REVIEW: Mrs. Nixon: A novelist imagines a lifeJust who was Pat Nixon, the proper, self-contained wife of America’s most reviled and disgraced president? Of her inner life—her hopes, her regrets, what was running through her head as her family boarded that plane to California in ignominy—there is scant knowledge. Born Thelma Ryan in 1912, Nixon was one of the few first ladies never to pen a memoir; the closest we get is Pat Nixon: The Untold Story, a chirpy biography written by her daughter Julie Nixon Eisenhower.

Now Beattie, famed for chronicling the cynical post-Nixon generation in fiction, unwraps the hermetically sealed “generic president’s wife” in an intriguing, playful piece of literary performance art that melds fact with fiction to explore her own creative process.
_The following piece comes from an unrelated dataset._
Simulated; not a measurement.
{"material": "F-43m HoNiSb(110) on Pnma PrScO₃(100)", "family": "junctions of semiconductors and insulators", "design": {"substrate": "PrScO3", "film": "HoNiSb", "fit": 1}, "method": "One abrupt interface between two stoichiometric slabs in vacuum, at 0 K, with the film strained to the substrate. Indices are on the axes of each space group's standard setting. Each crystal was relaxed beforehand in r²SCAN+rVV10 in VASP. The learned potential PET-MAD ranked its faces and endings, and with D3 chose the arrangement, and but for magnetic metals and some other magnets set the film's thinning and inner displacements and each slab's far face, which DFT holds as they are. r²SCAN+rVV10 in our DFT code (PAW, 480 eV, dipole correction) relaxed up to 6 Å on each side of the interface, and the same atoms of each slab alone, for up to three pairs of endings. The values are those of the pair with the highest work of separation less the cost of its two cuts, which is the potential's less what the bare slabs gain in DFT. Band edges are those of the unstrained bulk crystals in HSE06, plus any spin–orbit shift from r²SCAN in VASP, lined up by the atoms' potentials in each slab's middle, and followed to the interface along any field there.", "check_against_measurements": {"summary": "The valence offsets were compared with published measurements on 103 pairs, whatever face was measured, and the conduction offsets on 40, many of them derived from measured gaps. They were 0.91 and 0.93 eV off (root mean square). Half of the valence offsets were within 0.38 eV, but 19 missed by over 1 eV, and the worst by 3.9 eV. Sorted afterwards, those with a face that is said to be made neutral by a partly filled plane, or with a warning of a field, did no better than predicting no change, and those with a gap of over 6 eV were about 1.2 eV off. The work and the dipole are unchecked. About a fifth of the library was added after this comparison: most of its magnets, ordered alloys and semimetals, every crystal of over 24 atoms, and those with Pr, Nd or a noble gas.", "properties": {"valence offset": {"bar": "missed, with a mean error in a change of 0.92 eV, against a bar of 0.35 and 1.76 for predicting no change", "least_change_taken_as_resolved": "0.95 eV"}, "conduction offset": {"bar": "missed, with a mean error in a change of 0.70 eV, against a bar of 0.35 and 1.42 for predicting no change", "least_change_taken_as_resolved": "0.95 eV"}}}, "known_limit": "Where our DFT code holds a lanthanide's 4f shell in the core, it uses pslibrary's PAW files with an added f projector. That projector was set by agreement with VASP, so a repeat in VASP isn't wholly independent.", "warnings": ["The 4f electrons of Pr and Ho are held in the core, as for a trivalent atom, by pslibrary's PAW files with an added f projector that was set by agreement with VASP.", "In real PrScO₃, 4f levels can lie inside this gap, which may then be narrower by over 1 eV, with a higher valence edge, and neither code has them.", "Nothing tests how far the two crystals would react in time, or whether this interface could be grown. Other faces, endings or oxygen contents can give very different values."], "substrate": {"formula": "PrScO3", "space_group": "Pnma", "lattice_lengths_A": [5.805, 8.038, 5.608], "face": "(100)", "cells_in_the_ending": 1, "outer_planes_before_relaxing": "O₂, PrO at 0.9 Å, Sc₂O at 1.2 Å, Pr at 1.5 Å", "on_the_relaxed_bare_face": "each element's outermost atom lies at a depth of 0.0 Å for O, 0.7 Å for Pr and 0.9 Å for Sc", "hse06_gap_eV": 6.07, "r2scan_rvv10_gap_without_spin_orbit_coupling_eV": 4.87, "spin_orbit_coupling_included": true, "bare_ionisation_energy_eV": 7.08, "bare_electron_affinity_eV": 1.01}, "film": {"formula": "HoNiSb", "space_group": "F-43m", "lattice_lengths_A": [6.273, 6.273, 6.273], "face": "(110)", "cells_in_the_ending": 1, "outer_planes_before_relaxing": "HoNiSb, HoNiSb at 2.2 Å", "on_the_relaxed_bare_face": "each element's outermost atom lies at a depth of 0.0 Å for Sb, 0.1 Å for Ho and 0.3 Å for Ni", "note": "The lattice lengths are the unstrained crystal's, and the bare levels the strained film's.", "hse06_gap_eV": 0.41, "r2scan_rvv10_gap_without_spin_orbit_coupling_eV": 0.39, "spin_orbit_coupling_included": true, "bare_ionisation_energy_eV": 4.0, "bare_electron_affinity_eV": 3.59}, "fit": "3 cells of HoNiSb(110) on 2 of PrScO₃(100), with [1-1-2] along [010], in 90.2 Å² and 230 atoms; the film is strained by +4.6% and +3.2% in the plane and −2.4% along its normal", "values": {"valence_offset_eV": 3.53, "conduction_offset_eV": -2.12, "work_of_separation_J_per_m2": 1.27, "shortest_distance_across_A": 2.04, "interface_dipole_eV": 0.46, "alignment": "straddling (type I), with the lower conduction edge in HoNiSb and the higher valence edge in HoNiSb"}, "standard_errors": {}, "definitions": {"valence_offset_eV": "The film's valence edge less the substrate's.", "conduction_offset_eV": "The film's conduction edge less the substrate's.", "work_of_separation_J_per_m2": "The energy to part the interface into two relaxed slabs, with the film still strained.", "shortest_distance_across_A": "The shortest distance between an atom of the substrate and one of the film.", "interface_dipole_eV": "How far joining raises the film's levels against the substrate's, from where a common vacuum level puts them."}, "search": ["the learned potential PET-MAD, with D3's dispersion, relaxed 32 placings, and has a work of separation of 1.28 J/m² for this one", "PrScO₃ ends, before relaxing and in one cell of its face, in O₂, PrO at 0.9 Å, Sc₂O at 1.2 Å, Pr at 1.5 Å", "HoNiSb ends, before relaxing and in one cell of its face, in HoNiSb, HoNiSb at 2.2 Å", "the potential has no spin, and was given La in place of Pr and Y in place of Ho"], "other_endings": [], "bonding": "shortest distance across 2.04 Å (Ni–O, the film's atom first); contacts within 1.17 times their covalent radii and 0.7 Å of both atoms' shortest: Ni–O 1.1 per nm² at 2.04 Å, Ho–O 3.3 per nm² at 2.11–2.29 Å, Ni–Pr 1.1 per nm² at 3.04 Å, Ni–Sc 1.1 per nm² at 3.34 Å, Sb–Sc 2.2 per nm² at 3.40–3.48 Å, Sb–Pr 3.3 per nm² at 3.56–3.86 Å", "structure": {"cell_A": [[0.0, 8.038, 0.0], [-11.217, 0.0, 0.0], [0.0, 0.0, 56.0]], "symbols": "O O Pr O Sc Sc O Pr O O O O Pr O Sc Sc O Pr O O O O Pr O Sc Sc O Pr O O O O Pr O Sc Sc O Pr O O O O Pr O Sc Sc O Pr O O O O Pr O Sc Sc O Pr O O O O Pr O Sc Sc O Pr O O O O Pr O Sc Sc O Pr O O O O Pr O Sc Sc O Pr O O O O Pr O Sc Sc O Pr O O O O Pr O Sc Sc O Pr O O O O Pr O Sc Sc O Pr O O O O Pr O Sc Sc O Pr O O O O Pr O Sc Sc O Pr O O Ho Ni Sb Ho Ni Sb Ho Ni Sb Ho Ni Sb Ho Ni Sb Ho Ni Sb Ho Ni Sb Ho Ni Sb Ho Ni Sb Ho Ni Sb Ho Ni Sb Ho Ni Sb Ho Ni Sb Ho Ni Sb Ho Ni Sb Ho Ni Sb Ho Ni Sb Ho Ni Sb Ho Ni Sb Ho Ni Sb Ho Ni Sb Ho Ni Sb Ho Ni Sb Ho Ni Sb Ho Ni Sb Ho Ni Sb Ho Ni Sb Ho Ni Sb Ho Ni Sb Ho Ni Sb", "substrate_atoms": 140, "positions_from_the_learned_potential_A": [[-1.95, 3.91, 7.51], [-1.95, 0.11, 7.52], [-2.71, 6.03, 8.21], [-5.12, 2.01, 8.13], [-5.77, 0.1, 8.46], [-5.78, 3.92, 8.46], [-0.38, 6.03, 8.5], [-2.84, 2.01, 8.57], [-3.99, 4.41, 9.57], [-3.99, 7.64, 9.57], [-1.11, 3.62, 10.18], [-1.1, 0.39, 10.18], [-5.51, 6.03, 10.99], [-3.37, 2.01, 11.08], [-2.84, 0.02, 11.29], [-2.84, 4.01, 11.29], [-2.27, 6.03, 11.42], [-0.07, 2.01, 11.62], [-4.49, 4.46, 12.48], [-4.49, 7.6, 12.48], [-1.68, 3.58, 13.05], [-1.68, 0.44, 13.05], [-2.88, 6.03, 13.9], [-5.02, 2.01, 14.0], [-5.61, 0.0, 14.22], [-5.61, 4.02, 14.22], [-0.58, 6.03, 14.43], [-2.73, 2.01, 14.53], [-3.93, 4.46, 15.38],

Anyone seeking a fully fleshed “reimagining” of Pat Nixon in the style of American Wife, Curtis Sittenfeld’s portrait of Laura Bush, will be disappointed—and perplexed by such chapter titles as “Mrs. Nixon Reads The Glass Menagerie” and “Mrs. Nixon Gets the Giggles.” Beattie, who teaches creative writing and literature at the University of Virginia, explores Pat Nixon less as a person than as a textual conundrum: “Writing fiction about a real person tests my unexamined assumptions,” she explains. She ascribes thoughts and opinions to her subject, offers alternative scenarios to actual events, and even injects herself into a story that may or may not be fiction.

More, she cleverly reveals writers’ habits (poets sleep most, she claims) and her own writerly bag of tricks. Metatextual references abound. One chapter depicts Richard Nixon’s marriage proposal in the style of an F. Scott Fitzgerald story. Another echoes James Joyce’s “The Dead,” rendering Halloween circa 1990 at the Nixons’, where the ex-president greets trick-or-treaters wearing Richard Nixon masks.

A writer of less stature and skill would be branded self-indulgent for eclipsing her subject so boldly. But expect Beattie to be lauded for rescuing Mrs. Nixon from her fate as a Watergate footnote. And she has, in this genre-bending memoir-novel-biography hybrid: now the still-enigmatic Mrs. Nixon is a literary footnote as well.